Flylib.com

Books Software

 
 
 

Recipe12.11.Using MSHTML to Parse XML or HTML


Recipe 12.11. Using MSHTML to Parse XML or HTML

Credit: Bill Bell

Problem

Your Python application, running on Windows, needs to use the Microsoft MSHTML COM component, which is also the parser that Microsoft Internet Explorer uses to parse HTML and XML web pages.

Solution

As usual, PyWin32 lets our Python code access COM quite simply:

from win32com.client import Dispatch
html = Dispatch('htmlfile')    # the disguise for MSHTML as a COM server
html.writeln( "<html><header><title>A title</title>"
     "<meta name='a name' content='page description'></header>"
     "<body>This is some of it. <span>And this is the rest.</span>"
     "</body></html>" )
print "Title: %s" % (html.title,)
print "Bag of words from body of the page: %s" % (html.body.innerText,)
print "URL associated with the page: %s" % (html.url,)
print "Display of name:content pairs from the metatags: "
metas = html.getElementsByTagName("meta")
for m in xrange(metas.length):
    print "\t%s: %s" % (metas[m].name, metas[m].content,)

Discussion

While Python offers many ways to parse HTML or XML, as long as you're running your programs only on Windows, MSHTML is very speedy and simple to use. As the recipe shows, you can simply use the writeln method of the COM object to feed the page into MSHTML and then you can use the methods and properties of the components to get at all kinds of aspects of the page's DOM. Of course, you can get the string of markup and text to feed into MSHTML in any way that suits your application, such as by using the Python Standard Library module urllib if you're getting a page from some URL.

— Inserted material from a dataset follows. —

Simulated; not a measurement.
{"formula": "Sc2GeSe4", "space_group": "Fd-3m", "property": "point defect", "of": {"defect": "F on Se's site"}, "method": {"name": "r²SCAN+rVV10 supercell at one k-point, searched from several starting structures in PBEsol, corrected for its size, and set against HSE06's band edges", "program": "VASP 6.6.1, with our DFT code for the band edges and the permittivity, and pydefect 0.10.1 for the correction"}, "notes": ["Charges from +1 to −1 were calculated, in a supercell of 56 atoms whose images lie 11.3 Å apart. There, at one mean-value k-point, away from Γ, VASP relaxed ten defect structures with PBEsol, and then, with r²SCAN+rVV10, the best at each charge that the defect held. A relaxation stops, often at its first step in the second functional, once it is predicted to gain under 4 meV more in the first or 8 meV in the second, and that gain is counted. One that runs out of steps may have up to 50 meV left. The size correction (after Kumagai and Oba) uses a static permittivity of 21.", "Only the nearest neighbours are listed, so longer bonds may be left out."], "caution": "Some of these results are doubtful; see the notes after them.", "structure": {"origin_choice": 2, "cell": {"a": 11.253}, "sites": [["Sc", "16c", 0, 0, 0], ["Ge", "8b", 0.375, 0.375, 0.375], ["Se", "32e", 0.2402, 0.2402, 0.2402]], "relaxed_in": "r²SCAN+rVV10", "starting_structure": "a calculated one from the Open Quantum Materials Database"}, "values": {"host_band_gap_eV": 1.25, "stable_charges": [1, 0], "transition_levels": [{"charges": "+1/0", "above_valence_band_eV": 1.22, "below_conduction_band_eV": 0.03}], "formation_energy_with_fermi_level_at_valence_band_top_eV": {"+1": 0.65, "0": 1.87}, "formation_energy_with_fermi_level_in_mid_gap_eV": 1.27, "growth_for_these_energies": {"favours_the_defect": "most", "chemical_potentials_from_elements_at_0_K_eV": {"F": -4.3, "Se": -0.48}, "in_equilibrium_with": ["the phases into which the crystal would decompose, in its place", "elemental Ge", "solid GeSe from Alexandria", "solid Sc₂Se₃ from the Materials Project", "solid ScF₃ from the Materials Project"]}, "unpaired_electrons": {"+1": 0, "0": 1}}, "ground_state": {"method": "r²SCAN+rVV10", "program": "our DFT code", "energy_above_hull_meV_per_atom": 88, "magnetic_order": "none"}, "notes_on_the_results": {"notes": ["Aligned by the mean electrostatic potential, HSE06's valence-band top lies 0.05 eV below r²SCAN+rVV10's, and its conduction-band bottom 0.38 eV above r²SCAN+rVV10's, whose gap is 0.82 eV with the supercell's settings. Unless it is said below, a deep level stays put while those edges move, so its depth changes by that edge's shift.", "At a charge of 0 the electron has a wide orbital made of the band's own states, so that electron's energy is counted from the conduction-band bottom, and moves with it from r²SCAN to HSE06.", "At a charge of +1, it has 3 Sc at 2.27 Å, where Se had 1 Ge at 2.63 Å and 3 Sc at 2.71 Å (of which 1 Ge is now 3.35 Å away), and lies 0.9 Å off the site. At a charge of 0, with one unpaired electron and 51% of the atoms' spin on eight Sc, it has 3 Sc at 2.26 Å, where Se had 1 Ge at 2.63 Å and 3 Sc at 2.71 Å (of which 1 Ge is now 3.35 Å away), and lies 0.8 Å off the site.", "These energies put the crystal 88 meV per atom above its competing phases of other formulas, so it is taken as level with them, which narrows the chemical potentials' range or fixes them.", "At a charge of −1 the extra electrons spread widely from each of the search's usual starting structures that settled in PBEsol, whose conduction band lies too low. So four distorted starting structures were relaxed again at a k-point where that band lies 0.17 eV higher. None gave a settled structure with those electrons localised in the gap. A DX centre isn't ruled out.", "With the Fermi level at the valence-band top, the formation energy is 3.17 eV at a charge of −1. By these runs that charge is never stable, and in a larger cell the defect may not keep it.", "F₂ is taken as no richer than at 1000 K and 1 bar, and all else is at 0 K. No growth is in equilibrium with so unstable a crystal. Its own atoms' chemical potentials are on average 0.09 eV higher than those that are used, and one element's may be many times that, which would shift the formation energies, but not the levels.", "The remaining notes are on the crystal's structure and ground state.", "Another structure of this formula, one built by analogy in space group Pnma, lies 16 meV per atom below the crystal.", "At its size, the gap in r²SCAN+rVV10 is typically 20 to 40% too narrow, by our tests, and can be under half the real one."], "on_the_method": {"known_error": "Twenty donors' levels were 0.15 eV from measured ones on average, but the seven deeper than 0.1 eV were 0.4 off and the worst 1.4; formation energies were 0.5 eV off for Schottky and Frenkel pairs, nearly all in halides, and a like calculation of neutral oxygen vacancies was 0.8 eV off."}}, "run_times": {"this_property": ["Our DFT code, r²SCAN single point, 2 runs (14 atoms): 8 s (3×3×3 k-mesh) and 10 s (5×5×5 k-mesh) on 4 vCPUs (AMD EPYC).", "Our DFT code, r²SCAN single point with band energies, 3 runs (14 atoms, 4×4×4 k-mesh): from 12 s (bands at 15 k-points) to 16 s (bands at 33 k-points) on 4 vCPUs (AMD EPYC), summing to 42 s.", "Our DFT code, HSE06 single point with band energies (14 atoms, 4×4×4 k-mesh, bands at 2 k-points): 1.9 min on 16 vCPUs (AMD EPYC).", "Our DFT code, r²SCAN single point with band energies (14 atoms, 4×4×4 k-mesh, bands at 4 k-points): 9 s on 4 vCPUs (AMD EPYC).", "Our DFT code, r²SCAN DFPT Γ-point phonons, permittivity and Born charges with their ground state (14 atoms, 4×4×4 k-mesh, 6×6×6 k-mesh for the density and further k-points of its own for the field's response): 73 s on 16 vCPUs (AMD EPYC).", "pydefect, finite-size charge corrections, 10 runs: 2 to 4 s each on 4 vCPUs, summing to 22 s.", "Its runs, timed or not, include those on the perfect crystal, and any on an element, but not those behind its hull of competing phases."]}}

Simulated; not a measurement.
{"formula": "Hf4IrAu", "space_group": "P4/mmm", "property": "orbital make-up of the electronic states", "method": {"name": "r²SCAN, with Löwdin's projections of the states", "program": "our DFT code", "known_error": "In our tests on 61 crystals, our DFT code and VASP agreed within 0.05 eV on a centre and 1 point on a share nine times in ten, but another choice of orbitals often changes a share by 10 to 60% of itself, and typically moves a centre by 0.1 eV, or by 0.3 for an early metal's d and 0.7 for a metal's p."}, "notes": ["Our DFT code projects the states on free atoms' orbitals, made orthogonal by Löwdin's method, and our own script averages over energy, so counts and shares are approximate.", "A shell's centre is the mean energy of the middle 80% of its filled states, over all its element's atoms, and its marks are the means around their 10% and 90% points. Its count includes its share of the bonds, so a formally empty shell has one too.", "Energies are from the Fermi level, and states are counted down to −12 eV, or −17 for Hf 5d. A shell may have gaps between its marks, so its centre is a mean and needn't be a level. Weight in a distant band can pull a mark far out, and the centre too.", "Densities of states are of both spins, and are converged to about 5%, except beside narrow peaks and in dips. Those at the Fermi level are averaged over about 0.1 eV, so beside a steep edge they take in its tail.", "The rest of the states lies in shells that aren't named, such as most elements' outer s, or in no orbital, as between the atoms. Most metals' empty p shells aren't projected on, so their neighbours' counts and shares take in part of that weight.", "These states are calculated without spin–orbit coupling, which would split Au 5d, Hf 5d and Ir 5d."], "structure": {"cell": {"a": 3.237, "c": 11.183}, "sites": [["Hf", "2g", 0, 0, 0.3315], ["Hf", "2h", 0.5, 0.5, 0.1491], ["Ir", "1a", 0, 0, 0], ["Au", "1d", 0.5, 0.5, 0.5]], "relaxed_in": "r²SCAN", "starting_structure": "a guess, made by putting other elements into a structure that a learned potential had relaxed, and scaling its cell"}, "values": {"filled_shells": {"Hf 5d": {"electrons_per_atom": 3.0, "centre_eV": -2.03, "lower_mark_eV": -5.1, "upper_mark_eV": -0.5}, "Ir 5d": {"electrons_per_atom": 8.0, "centre_eV": -3.49, "lower_mark_eV": -4.8, "upper_mark_eV": -1.6}, "Au 5d": {"electrons_per_atom": 9.5, "centre_eV": -5.33, "lower_mark_eV": -6.1, "upper_mark_eV": -3.8}}, "states_at_the_fermi_level_per_eV_per_atom": 0.5, "mean_states_per_eV_per_atom_in_ranges_from_the_fermi_level": {"−1.5 to 0 eV": 0.9, "−0.3 to 0 eV": 0.47, "0 to 0.3 eV": 0.51, "0 to 1.5 eV": 0.66}, "shares_at_the_fermi_level_percent": {"Hf 5d": 54, "Ir 5d": 21, "Au 5d": 3, "the rest": 22}, "states_at_the_fermi_level_per_eV_per_atom_of_its_element": {"Hf 5d": 0.4, "Ir 5d": 0.64, "Au 5d": 0.076}}, "ground_state": {"method": "r²SCAN", "program": "our DFT code", "energy_above_hull_meV_per_atom": 50, "magnetic_order": "none"}, "notes_on_the_results": {"notes": ["Within 1.5 eV of the Fermi level the density of states, per eV and atom and averaged over about 0.1 eV, is highest (1.98) at −0.75 eV. It stays above half of that from −1.13 to −0.53 eV. Within 1.5 eV of the Fermi level it is lowest (0.38) at −1.45 eV."]}, "run_times": {"this_property": ["Our DFT code, r²SCAN single point with density of states (6 atoms, 484 k-points, 2,400-point k-mesh for the density of states): 47 s on 4 vCPUs (AMD EPYC)."]}}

Since the structure of the enriched DOM that MSHTML makes available is quite rich and complicated, I suggest you experiment with it in the PythonWin interactive environment that comes with PyWin32. The strength of PythonWin for such exploratory tasks is that it displays all of the properties and methods made available by each interface.

See Also

A detailed reference to MSHTML, albeit oriented to Visual Basic and C# users, can be found at http://www.xaml.net/articles/type.asp?o=MSHTML.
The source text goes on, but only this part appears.